Updated: Oct 12, 2020

If you are going to be least be effective!

How to:

1. From Puddle Pony, gently roll to side

2. Evenly stack shoulders, hips and knees

3. Activate core to support back

4. Activate straight legs and lift into air

Don't do:

1. Torque lower back when you roll

2. Tense neck and let shoulders fall

3. Rock back and forward on hips

4. Sloppily pump legs

This is the pose we will remain stabilized as we lift our legs to the side. Using our arms and core to connect to the ground, we gain endurance. Our working leg comes up and lowers down with control, which activates the muscles in the glute and hips. Using our hips to lift away from our feet, not just lifting from the knees or ankles, we test the strength and mobility of the back of our legs and glutes. This active pose causes our core to remain awake and aware during the repetitions of our leg coming up and down. We should try to keep our body stacked upright and perpendicular to the ground. Doing fewer repetitions with quality is better than sloppily flapping the upper leg and twisting the lower back and letting the shoulder fall. This exercise requires a lot of coordination, along with a good isolation for 'hind end' strength.

Ride and Apply:

When we ride, leg activation and isolation is so important. The more we can articulate control from the top of our hips to the bottom of our pinky toe, the better and more clear our cues will be. This allows our body to have a heightened awareness of working from the inside out as well. Sometimes when we correct a movement in a horse, or try to set him up in a frame, we can jerk him around with out intentionally meaning to.
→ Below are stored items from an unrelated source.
Computed values

We ran PET-OMat-S (machine-learned potential) on ordered CuGaSe₀.₅Te₁.₅ [C2] ((001) biaxial strain, ε = -2.4%) and found that its volume per atom is 26.1 A^3/atom.

We ran PET-OMat-S (machine-learned potential) on CaLa₂CuAl₃Ge₂ [Amm2] and found that its VRH shear modulus G is 37.64 GPa, its polycrystalline Young's modulus (Hill) is 94.37 GPa, its Poisson's ratio from the Hill-averaged bulk and shear moduli is 0.253, its longitudinal acoustic velocity (polycrystalline average) is 4.732 km/s, its shear sound speed (polycrystalline) is 2.720 km/s and its elastic Debye temperature θD is 320.8 K.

In experiments on Tm2O2S (P-3m1), the density is 8.59 g/cm³ (X-ray). r2SCAN+rVV10 predicts that thulium oxysulfide (#164) has a ρ of 8.66 g/cm^3.
r2SCAN+rVV10 gives HfWSe4Cl2 (#5) a volume of 23.7 A^3/atom.
HSE predicts that Ir5PtIn3GeS4 (#3) has a volume of 17.8 A^3/atom.
HSE06+D3 gives Mg7Ga8SnSe12S8 (Pm) (no spin) an E_form of -1.06 eV/atom.
G0W0 from r2SCAN predicts that GaBH4 (#216) has a one-shot GW band gap of 5.39 eV.
In the lab, HgGa2S4 (I-4) shows a volume of 22.21 Å³/atom (diffraction). r²SCAN predicts that defect chalcopyrite mercury thiogallate has a volume of 22.9 A^3/atom.
the study of doping limits (r2SCAN, against HSE06's band edges) predicts that zirconium diselenide (#194) has a p-type doping limit relative to the valence band maximum of 0.22 eV and an n-type Fermi-level limit below EC of -0.90 eV.
r2SCAN+rVV10 gives Pr3RhTe4 (#122) an E_form of -1.56 eV/atom.
r2SCAN+rVV10 gives a (10-10)-oriented cinnabar-type mercury telluride surface a surface energy γ of 0.29 J m-2.
r²SCAN predicts that a (100)-oriented Ti5Si4 surface (#92) has an E_vac − EF of 4.21 eV.
r²SCAN gives a (01-12)-oriented MgAl2Ge2 surface (#164) a surface energy γ of 0.71 J m-2.
r2SCAN+rVV10 gives Na3Pr2YO6 (#12) a vertical energy gap from the conduction band edge to the next band up of 0.86 eV, a minimum splitting between the top two valence bands near the VBM of 0.00 eV, a minimum eigenvalue of the hole effective-mass tensor of 3.54 m_0, a highest hole effective mass in any crystal direction of 6.40 m_0, an abs(Ev↑ − Ev↓) of 0.00 eV and a separation ΔE between the top valence band and the next lower band at the hole band edge of 0.13 eV.
r2SCAN+U gives columbite nickel niobate a ρ of 5.61 g/cm^3 and an energy relative to competing phases of -41 meV atom⁻¹.
r²SCAN gives a (102)-oriented TlGa2AlAs4 surface (#82) a surface energy γ of 0.64 J m-2.
HSE predicts that Be4B6O13 (#143) has a calculated bandgap of 7.82 eV.
r2SCAN+D3 predicts that K3O (#193) has a rigidity modulus of 2 GPa and an elastic modulus (E) of 5 GPa.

Computed values

Formula	Symmetry	Case	Theory	Remark	Surface energy γ [J m-2]
4H-MnBaO3	-	(11-20)-oriented surface	r2SCAN+U	-	1.18
orthorhombic Fe2O5	Imm2	(130)-oriented surface	r2SCAN+U	may be polar	0.02
Mn2CuAl3	C2/m	(101) surface	r²SCAN	-	1.61
orthorhombic Fe2MnNi3O8	Imma	(110)-oriented surface	r2SCAN+U	-	1.68
LaFe3O6	Iba2	(110) surface	r²SCAN	perhaps lowered by a distortion	1.04
trigonal Al6CrTi11N6	P31m	(2-1-13)-oriented surface	r²SCAN	-	2.05
ScZrS2	P63/mmc	(10-10) surface	r2SCAN+rVV10	-	1.40
orthorhombic Ti2HfO	Cmmm	(001)-oriented surface	r²SCAN	-	2.53
cubic Al2MgSe4	Fd-3m	(100)-oriented surface	r2SCAN+rVV10	-	0.58
Ca3TbAlTi3O12	Ibca	(112) surface	r²SCAN	-	1.36
tetragonal Cu2BaO2	I41/amd	(100)-oriented surface	r²SCAN	may be polar	0.86
BaIn2Pb2Sb2	R-3m	(01-18) surface	r²SCAN	-	0.37
rhombohedral VSc3O6	R-3	(11-23)-oriented surface	r²SCAN	may be polar	1.43
orthorhombic CoBr2	Pna21	(011)-oriented surface	r²SCAN	may be polar	0.27
ThCr2Si2-type Ni2LaAs2	-	(103)-oriented surface, nonmagnetic calculation	r²SCAN	-	0.68
cubic InFeRh2	Fm-3m	(111)-oriented surface	r²SCAN	-	2.00
trigonal AlNaTe2	P3121	(01-11)-oriented surface	r²SCAN	perhaps lowered by a distortion	0.32
NbCr3C3	R3m	(01-18) surface	r²SCAN	-	1.83
HfOSe	P213	(111) surface	r2SCAN+rVV10	-	0.96
triclinic AlMn3La3SrSi4B12	P1	(01-1)-oriented surface	r²SCAN	-	1.33
ZrTiMn3Si	P63mc	(10-11) surface	r²SCAN	-	2.10
monoclinic CuS2	C2/m	(100)-oriented surface	r2SCAN+rVV10	-	0.37
orthorhombic ReCa2O4	Pbca	(010)-oriented surface	r²SCAN	-	1.32
MoCo	P4/mmm	(110) surface	r²SCAN	-	3.08
orthorhombic CaB4O7	Pmn21	(110)-oriented surface	r²SCAN	-	1.03
orthorhombic Sn3InSb	Imma	(114)-oriented surface	r2SCAN+rVV10	-	0.63
orthorhombic LiRb3Ge2Si2	Pnma	(010)-oriented surface	r²SCAN	-	0.33
tetragonal K2RbI2	P4/nmm	(001)-oriented surface	r2SCAN+rVV10	-	0.09
tetragonal Al4Ir3Mn4	P4/mmm	(313)-oriented surface	r²SCAN	-	1.91
Rh2CCl2	P-3m1	(10-12) surface	r²SCAN	perhaps lowered by a distortion	0.32
rhombohedral TlH3Br4	R-3c	(01-12)-oriented surface	r2SCAN+rVV10	-	0.18
tetragonal Be4CaCN2	P4/mmm	(001)-oriented surface	r²SCAN	may be polar	3.63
{"compound": "YPd4ZnAl2", "space_group": "No. 166", "method": "r²SCAN", "interband ε2 at 3 eV": 5.7, "interband ε2 at 5 eV": 6.5}
{"compound": "BaCa2F7", "space_group": "No. 12", "method": "r²SCAN", "computed band-gap energy [eV]": 0.4}
{"compound": "TiMnRuSi", "space_group": "No. 216", "method": "r²SCAN", "number of 3d electrons per titanium atom in filled states": 2.9, "centroid of the occupied Ti 3d PDOS (EF = 0) [eV]": -2.59, "number of 3d electrons per manganese atom in filled states": 6.0, "centroid of the occupied Mn 3d PDOS (EF = 0) [eV]": -1.93, "number of 4d electrons per ruthenium atom in filled states": 7.5, "centroid of the occupied Ru 4d PDOS (EF = 0) [eV]": -3.23}
{"compound": "Be2(BO3)(OH)·H2O", "space_group": "Cc", "method": "r²SCAN+rVV10", "average Be Bader charge [e]": 1.76, "average H Bader charge [e]": 0.64, "average B Bader charge [e]": 2.43, "average O Bader charge [e]": -1.57}
{"compound": "V3Co4Ga", "space_group": "No. 123", "method": "r²SCAN", "V/N [Å3/atom]": 12}
{"compound": "Sr6Pd5O15", "space_group": "No. 5", "method": "r²SCAN", "Pugh's ratio B/G": 2.69, "longitudinal sound velocity [km/s]": 4.96, "transverse elastic wave velocity vt [km/s]": 2.48, "Debye-averaged speed of sound [km/s]": 2.78, "Debye temperature θD [K]": 345, "theoretical minimum κL [W/m·K]": 0.96}
{"compound": "Na2PuTiSe4", "space_group": "No. 10", "method": "r²SCAN", "magnitude of the Pu spin magnetic moment with spin-orbit coupling [Bohr magnetons]": 4.43, "magnitude of the Ti spin magnetic moment with spin-orbit coupling [Bohr magnetons]": 1.08, "net spin magnetisation including spin-orbit coupling [μB per formula unit]": 5.84}
{"compound": "BaSr2PbO5", "space_group": "No. 71", "method": "r²SCAN", "computed smallest same-k valence-to-conduction gap with SOC [eV]": 2.31}
{"compound": "Bi2NiO6", "space_group": "No. 58", "method": "r²SCAN+U shifted to the HSE06 gap", "refractive index along the a axis at 589 nm": 2.63, "refractive index nb at 589 nm": 2.89, "RI at 589 nm (along c)": 2.73}
{"compound": "YCu2Sn2", "space_group": "No. 129", "method": "r²SCAN", "σ_abs/V for a small spherical nanoparticle in water at λ = 400–700 nm [μm²/μm³]": 14, "σ_abs/V for a small spherical nanoparticle in water at λ = 700–1350 nm [μm²/μm³]": 6.4}
{"compound": "LiPa2Pt3", "space_group": "No. 12", "method": "r²SCAN", "mean atoms-in-molecules (AIM) basin volume for Li [Å^3]": 3.1, "mean atoms-in-molecules (AIM) basin volume for Pa [Å^3]": 19.7, "mean atoms-in-molecules (AIM) basin volume for Pt [Å^3]": 24.7}
{"compound": "BaNi2(PO4)2", "space_group": "R-3", "method": "r²SCAN+U", "magnetization M [μB per atom]": 0.0}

Crystal, Symmetry, Functional, Result
Ag₃TeS₃, "P2₁/m, #11", r2SCAN, DOS(E_F) 0.27 per eV per atom
intermetallic Nb₃VRu₂, "Cmmm, #65", r2SCAN, unscreened plasma frequency 4.40 eV; root-mean-square Fermi velocity 5.26 ×10⁵ m/s; product of electrical resistivity ρ and carrier mean free path λ 14.3 ×10⁻¹⁶ Ω m²; lowest plasma frequency ω_p 3.89 eV; largest intraband plasma frequency 4.74 eV; ρλ along the most favorable axis 12.0 ×10⁻¹⁶ Ω m²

First-principles data

HSE06 predicts that an atomically thin sheet of ordered Cd0.5Hg0.5Br2 (on the lattice of CdHgCl4) has an IP of 7.7 eV. rSCAN predicts that a sheet of As2Se3 has an IP of 5.5 eV. HSE06 predicts that an atomically thin sheet of indium(II) sulfide has an IP of 6.9 eV. HSEsol predicts that an atomically thin sheet of stannic selenide (on the lattice of SnS2) has an IP of 6.1 eV. LDA+U predicts that an atomically thin sheet of NiClI (-1% biaxial strain in its plane) (remark: doubtful) has an IP of 6.1 eV. HSEsol predicts that an atomically thin sheet of platinum(IV) selenide has an IP of 6.2 eV. PBE predicts that an atomically thin sheet of PtSnS4 (+2% biaxial strain in its plane) has an IP of 6.3 eV. PBE gives a sheet of WTe2 an IP of 4.7 eV. PBEsol predicts that an atomically thin sheet of SnGeBi4Te8 has an IP of 4.9 eV. PBE predicts that a sheet of HfZrSe4 has an IP of 5.5 eV. PBE predicts that a sheet of InSb3Se4Te2 (on the lattice of BiSb3Se4Te2) (remark: doubtful) has an IP of 5.4 eV. LAK gives a sheet of WMoS4 (on the lattice of WMoSe4) an IP of 5.8 eV.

| Crystal | Space group | System | Method | Result |
|---|---|---|---|---|
| MnNi6Ga | P4/mmm, tetragonal | Cu_Ni (next to 4 Mn and 8 Ni), 1 out of 24 | r²SCAN+rVV10 | density of states N(E) averaged over approximately E_F ± 0.4 eV 0.626 states/eV per atom; spin polarisation in the vicinity of the Fermi level -33.27 %; net spin magnetisation per cell 25.48 μB; maximum spin magnetic moment on a single atom 3.629 μB |
| ZrFe4Al8 | I4/mmm, tetragonal | Zr_Fe (q = 0), supercell size: 26 atoms | DFT-PBEsol | density of states N(E) averaged over approximately E_F ± 0.4 eV 0.579 states/eV per atom; spin polarisation in the vicinity of the Fermi level -12.98 %; net spin magnetisation per cell 6.47 μB; maximum spin magnetic moment on a single atom 1.267 μB |
| VMo3Ga2C2 | P3m1 | - | DFT-r2SCAN | density of states N(E) averaged over approximately E_F ± 0.4 eV 0.577 states/eV per atom |
| TiNi2Cu | P4/mmm, tetragonal | - | DFT-r2SCAN | density of states N(E) averaged over approximately E_F ± 0.4 eV 0.456 states/eV per atom |
| TiMoAl4 | I-4m2, tetragonal | Va_Al (q = 0) (next to 8 Al and 4 Ti), supercell size: 48 atoms | DFT (LDA) | density of states N(E) averaged over approximately E_F ± 0.4 eV 0.646 states/eV per atom |
| Zr6IrTe2 | P31m, trigonal | Ir_Te (q = 0), supercell size: 27 atoms | DFT (LDA) | density of states N(E) averaged over approximately E_F ± 0.4 eV 0.872 states/eV per atom |
| BaCa2LaNi | P4/mmm | neutral Ca-on-La antisite, 30-atom cell | DFT-PBEsol | density of states N(E) averaged over approximately E_F ± 0.4 eV 0.979 states/eV per atom |
| Hf6ZrCN6 | R3m, rhombohedral | - | DFT-PBEsol | density of states N(E) averaged over approximately E_F ± 0.4 eV 0.283 states/eV per atom |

α-cristobalite SiO2(101) with 4.9 Q³ silanols/nm², C atom (in CH3; bonded to 3 H, and to Si of the surface) of reacted GaMe (split into GaHO (with OH from the slab, with no bond to the surface) and CH3 (on Si)), 0.61 nm⁻² coverage
functional: HSE06 ΔSCF on r2SCAN+rVV10 geometries
remark: its lab check passed, but had no case like this; other products may be lower
core-level C 1s binding energy (from the vacuum level of the adsorbate-free surface, calibrated to one measured line): 289.81 eV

Calculated properties

GeO2 in #87 by r2SCAN+D3(BJ) (remark: doubtful: it includes the strain energy of another functional's geometry) => energy relative to the rutile phase 82.52 meV atom⁻¹
anatase-type IrO2 by WC (remark: doubtful: it includes the strain energy of another functional's geometry) => energy relative to the rutile phase 303.1 meV atom⁻¹
PdO2 (palladium oxide) in #225 by DFT-r2SCAN (remark: doubtful: it includes the strain energy of another functional's geometry) => energy relative to the rutile phase 327.9 meV atom⁻¹
RuO2 in Fm-3m by DFT-PBE (remark: doubtful: it includes the strain energy of another functional's geometry) => energy relative to the rutile phase 208.4 meV atom⁻¹
HfO2 in P6222 by SevenNet-l3i5+D3(BJ) (machine-learned potential) => energy relative to the rutile phase 367.2 meV atom⁻¹
MgF2 (magnesium fluoride) in #74, initial structure: C2/m by PET-MAD-S 1.6 (machine-learned potential) => energy relative to the rutile phase 162.1 meV atom⁻¹
CaCl2-type PtO2 by SevenNet-l3i5 (machine-learned potential) => energy relative to the rutile phase -22.00 meV atom⁻¹
rutile SnO2 in P42/mnm, started as Pnnm by DFT-PBE (remark: doubtful: it includes the strain energy of another functional's geometry) => energy relative to the rutile phase -0.01 meV atom⁻¹
TiO2 (titanium oxide) in #62 by DFT-PBE => energy relative to the rutile phase -12.14 meV atom⁻¹
MoO2 (molybdenum oxide) in #225 by PET-OMat-S (machine-learned potential) => energy relative to the rutile phase -18.08 meV atom⁻¹
MgH2 in Pa-3 by WC => energy relative to the rutile phase 9.69 meV atom⁻¹
RhO2 (rhodium oxide) in #141 by DFT (LDA) (remark: doubtful: it includes the strain energy of another functional's geometry) => energy relative to the rutile phase 257.0 meV atom⁻¹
crystal  space group  case  method  remark  volume [Å³/atom]  experiment
Fe3C2  Cmcm, no. 63  -  SevenNet-l3i5 (machine-learned potential)  -  8.6  -
Cs2CuAuCl2Br4  I4/mmm, no. 139  -2% axial strain in the [100] direction  GGA-PBEsol  -  30.0  -
Nb3Ru  Cmcm, no. 63  biaxially strained by +3% in the (001) plane  GGA-PBEsol  -  16.8  -
ordered Mg0.4Zn0.6S  Imm2, no. 44  -0.5% axial strain in the [010] direction  r²SCAN  -  20.7  -
CsCl-type FeAl  -  -  GGA-PBEsol  -  11.5  volume = 12.32 Å³/atom (diffraction)
LuPb  I41/amd  -  LDA  -  24.8  -
Hf3TaAl2C2  P-3m1, no. 164  P-3m1 chemical order, 0% hetero-pairs  PET-OMAD-S (machine-learned potential)  -  15.7  -
Li3NbS2Se2  Cmm2  -0.8% biaxial strain in the (100) plane  GGA-PBEsol  -  28.1  -
TaCo  Pm-3m, no. 221  biaxially strained by -3% in the (001) plane  EAM (force field)  not the ground state  14.2  -
AuScSe2  P3m1, no. 156  -  r²SCAN  -  23.6  -
Sr2PdLiAs2  Amm2, no. 38  -  GGA-PBEsol  -  23.0  -
Co3Rh5  P4/mmm  -  GGA-PBEsol  -  12.4  -
Ba2CuPd3Zn4  C222, no. 21  +2% axial strain in the [100] direction  PET-OMAD-S (machine-learned potential)  -  20.2  -
VTi2Si3C6  P3m1, no. 156  -  r²SCAN  -  11.5  -
CaRhCoSnSi  Imm2, no. 44  -  GGA-PBEsol  -  17.8  -
Ir2CoPt  P4mm, no. 99  parallel (FM) spin order  rVV10  -  14.3  -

[HSE06] CuCo5 (P-62m): total magnetic moment per atom = 1.62 μB per atom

Na5At4Cl (I4/mmm); r2SCAN shifted to the HSE06 gap + SOC; refractive index at long wavelengths: 1.95; electronic permittivity: 3.80; refractive index at 589 nm: 2.05; birefringence at long wavelengths: 0.008; birefringence at 589 nm: 0.012; onset of direct absorption at 1 per μm: 2.75 eV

DFT results

Q: What does ωB97X-D3(BJ) give for gaseous WI3 (name: tungsten triiodide)?
A: The W-I distance (center to ligand) is 2.557 Å and the I-W-I angle is 120 degrees.

Q: What does PBE0-D3(BJ) give for gaseous WO2I2?
A: The W-I distance (centre to ligand) is 2.60 Å, the W-O distance (centre to ligand) is 1.687 Å, the intrinsic atomic orbital charge on the central W is 1.46 e and the Bader charge on the central W is 2.39 e.

Task: estimate the PBE0-D3(BJ) result for gaseous WOI4.
Answer: W-I distance (centre to ligand) 2.666 Å, W-O distance (centre to ligand) 1.66 Å, intrinsic atomic orbital charge on the central W 1.16 e and Bader charge on the central W 2.04 e

Q: What does ωB97X-D3(BJ) give for the reaction of WCl6 with HI to form WCl5I and HCl in the gas phase?
A: The W-I distance (new bond in the first product) is 2.61 Å, the W-I Mayer bond order (new bond in the first product) is 1.24, the Hirshfeld charge on the W in the first product is 0.53 e, the H-Cl distance (new bond in the second product) is 1.28 Å and the H-Cl Mayer bond order (new bond in the second product) is 0.99.

Task: estimate the ωB97X-D3(BJ) result for the metathesis reaction WCl5 + SiH2I2 → WCl4I + SiH2ClI in the gas phase.
Answer: W-I distance (new bond in the first product) 2.55 Å, W-I Mayer bond order (new bond in the first product) 1.29, Hirshfeld charge on the W in the first product 0.45 e, Si-Cl distance (new bond in the second product) 2.04 Å, Si-Cl Mayer bond order (new bond in the second product) 1.18 and Hirshfeld charge on the Si in the second product 0.30 e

DFT results

formula; symmetry; theory; B_0 [GPa]
AlInB3N5; Cm; PET-OMAD-S (machine-learned potential); 258
KLi4TaO5; P-1; MACE-MPA-0 (machine-learned potential); 62
intermetallic TaV2W3; Cmmm; LDA; 274
IrPd3; Pm-3m; PET-OMat-S (machine-learned potential); 191
Cd3Nb2SbP3; R3m; PET-OMAD-S (machine-learned potential); 92
WMoS4; P-6m2; MACE-MPA-0+D3(BJ) (machine-learned potential); 72
Al3InP2Sb2; Fmm2; PET-MAD-S 1.6 (machine-learned potential); 61
Li3NbTe2S2; Cmm2; PBE; 10
ordered In0.8Al0.2P; I-4; PET-OMAD-S (machine-learned potential); 68
intermetallic CoCu; P-6m2; MACE-MPA-0 (machine-learned potential); 162
Cd3HgZnTe5; R3m; PBE; 36
Al2Ga4Sb2PN3; Pm; PET-MAD-S 1.6 (machine-learned potential); 78
Co2Cu; P-3m1; MEAM (force field); 193
HfZrTiN3 (hafnium zirconium titanium nitride); Imm2; PET-OMat-S (machine-learned potential); 248
Ta3NbW2C6; P-62m; PET-OMat-S (machine-learned potential); 306
intermetallic CoAgCu; I4mm; EAM (force field); 131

Task: estimate the r²SCAN+rVV10 result for a (13-41) slab of rhombohedral CdTe (space group R-3).
Answer: surface energy γ 0.28 J/m²

Task: estimate the DFT (r2SCAN) result for a (001) slab of monoclinic Ga5K12Ge7H41 (space group Pm).
Answer: surface energy γ 0.15 J/m²

Q: What does DFT (r2SCAN) give for orthorhombic Sn5Cr3Y2 (space group Ibam)?
A: The net magnetization is 0.00 μ_B/atom.

Q: What does r²SCAN+rVV10 give for orthorhombic IrScS3 (space group Pnma)?
A: The calculated VBM–CBM gap is 0.95 eV.

Q: What does r²SCAN+rVV10 give for tetragonal Ag2Fe3HfAs4 (space group P4mm)?
A: The cell volume per atom is 16.3 A^3/atom.

Q: What does DFT (r2SCAN) give for tetragonal SnZnV6 (space group I4_1/amd)?
A: The ΔH_f is -0.10 eV/atom.

Task: estimate the r²SCAN+D4 result for cubic S (space group Pa-3).
Answer: net magnetization 0.00 μ_B/atom

Task: estimate the hybrid DFT (HSE06) result for monoclinic MnCo4O8 (space group P2_1/c).
Answer: cell volume per atom 8.5 A^3/atom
DFT results

r2SCAN run on ordered InSe₀.₇₅S₀.₂₅, arsenic substitutional on selenium (site 3 of 3) in a sheet, 1 out of 12 finished: unit-cell edge length a = 4.019 Å, unit-cell edge length b = 6.960 Å, vertical height h between the lowest and highest atoms = 5.373 Å, ⟨d⟩ from the doped site to its 3 NNs = 2.593 Å, relative change in area per atom = 1.111 %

At the r²SCAN level, the (001) surface of scheelite-type YVO4 (space group I41/a) shows an ionization potential of 7.6 eV.
At the r²SCAN level, Nb3S4 (space group P63/m) shows a B0 of 94 GPa.
At the r²SCAN level, TiAg3(0 0 1) surface (space group P4/nmm, No. 129) shows a γ_surf of 1.0 J/m^2.
At the r2SCAN+rVV10 level, a (3 1 1) slab of cubic diamond (C) shows an ionization potential of 6.2 eV. Experiment gives C (diamond, Fd-3m) an ionisation energy of 6.02 eV (single crystal, photoelectric threshold, type IIb, photoemission).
GaBiS4 [Cmmm] / PBEsol+D3(BJ) / cell volume per atom: 22.1 Å3/atom
SrTa2S4O2 [C2] / hybrid DFT (HSE06) / cell volume per atom: 20.7 Å3/atom
D022 NbAl3 [I4/mmm], -1% uniaxial strain along [100] / MS-B86bl / cell volume per atom: 15.9 Å3/atom
OsPt5 [Cmmm] / DFT (r2SCAN) / cell volume per atom: 15.1 Å3/atom
ZnPbHg2SeTe3 [Pmm2] / r2SCAN-L (remark: doubtful: it relaxed to a cell whose proportions differ from the given one's by over 8%) / cell volume per atom: 34.4 Å3/atom
GeSiC [Imm2], +3% uniaxial strain along [100] / r2SCAN+rVV10 / cell volume per atom: 14.4 Å3/atom
CsLiGeF6 [P312] / BEEF-vdW / cell volume per atom: 17.8 Å3/atom
B11 TiAu [P4/nmm], +2.4% uniaxial strain along [001] / HISS / cell volume per atom: 16.7 Å3/atom [lab value: unstrained TiAu (Pm-3m): volume 17.23 Å³/atom (diffraction)]
bromine monochloride [Cmcm], ε_biax = -0.5% in the (100) plane / rVV10 (remark: doubtful: it relaxed to a cell whose proportions differ from the given one's by over 8%) / cell volume per atom: 28.2 Å3/atom
PtPd6Ag [Fm-3m] / SevenNet-l3i5 (machine-learned potential) / cell volume per atom: 15.7 Å3/atom
Cu2ZrSe3 [C2/m] / SG4 / cell volume per atom: 20.3 Å3/atom
Li3VS3Se [R3m] / r2SCAN+SOC / cell volume per atom: 26.8 Å3/atom
TaNi6In [P4/mmm] / DFT (LDA) / cell volume per atom: 11.8 Å3/atom
GaB2P3 [P3m1], at a pressure of 4 GPa / LAK / cell volume per atom: 14.2 Å3/atom
Hf4CuGa [I422] / DFT (PBEsol) / cell volume per atom: 18.5 Å3/atom
C2H6Zn [P2_1/c] / r2SCAN+D3(BJ) (remark: doubtful: two programs disagree under rVV10) / cell volume per atom: 9.3 Å3/atom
Simulation summary

[r2SCAN+rVV10 with HSE06 band edges] Immm V3B4(001) on Fm-3m MgO(100), fit 2 (remark: this method failed a lab check: a barrier's change between two metals on one substrate): Schottky barrier height for electrons = 2.10 eV, Schottky barrier height for holes = 4.60 eV
[r2SCAN+rVV10 with HSE06 band edges] Ni(001) on ZrO2(210) (polar orthorhombic hafnia structure): Schottky barrier height for electrons = 1.81 eV; vs expt.: Ni on ZrO2: Schottky barrier for electrons 3.2 eV (ALD film on (100) Si, internal photoemission)
[r2SCAN+rVV10 with HSE06 band edges] La(001)/YF3(010) (β-YF3 structure): Schottky barrier height for electrons = 2.22 eV
[r2SCAN+rVV10 with HSE06 band edges] TmIn3(111)/SrZn2P2(0001) interface (remark: this method failed a lab check: a barrier's change between two metals on one substrate; 4f levels left out): Schottky barrier height for electrons = 0.720 eV, Schottky barrier height for holes = 0.726 eV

But if we are able to sit stable, balanced and wait as we ask in cue, with a little pressure climbing to a more concentrated pressure, we are giving the horse more opportunity to respond with his dignity still intact. We never want to wrestle a horse into a frame, or aggressively correct a wrong move because it disintegrates his trust in us and makes him confused.

Try it:

If you have a mirror to do this next to, evaluate that your hips are over each other. You can do 10 lifts, or pretend to trace the barrel pattern a few times. You can also just hold the leg in the air about 10 inches off the ankle on the ground and feel the activation in the side of the leg. To adjust the difficulty you can do more repetitions, hold the leg higher or lower, or begin to lift up the bottom leg to meet the top leg. For fun you can actually try to watch TV while you do it, which might trick you into more reps!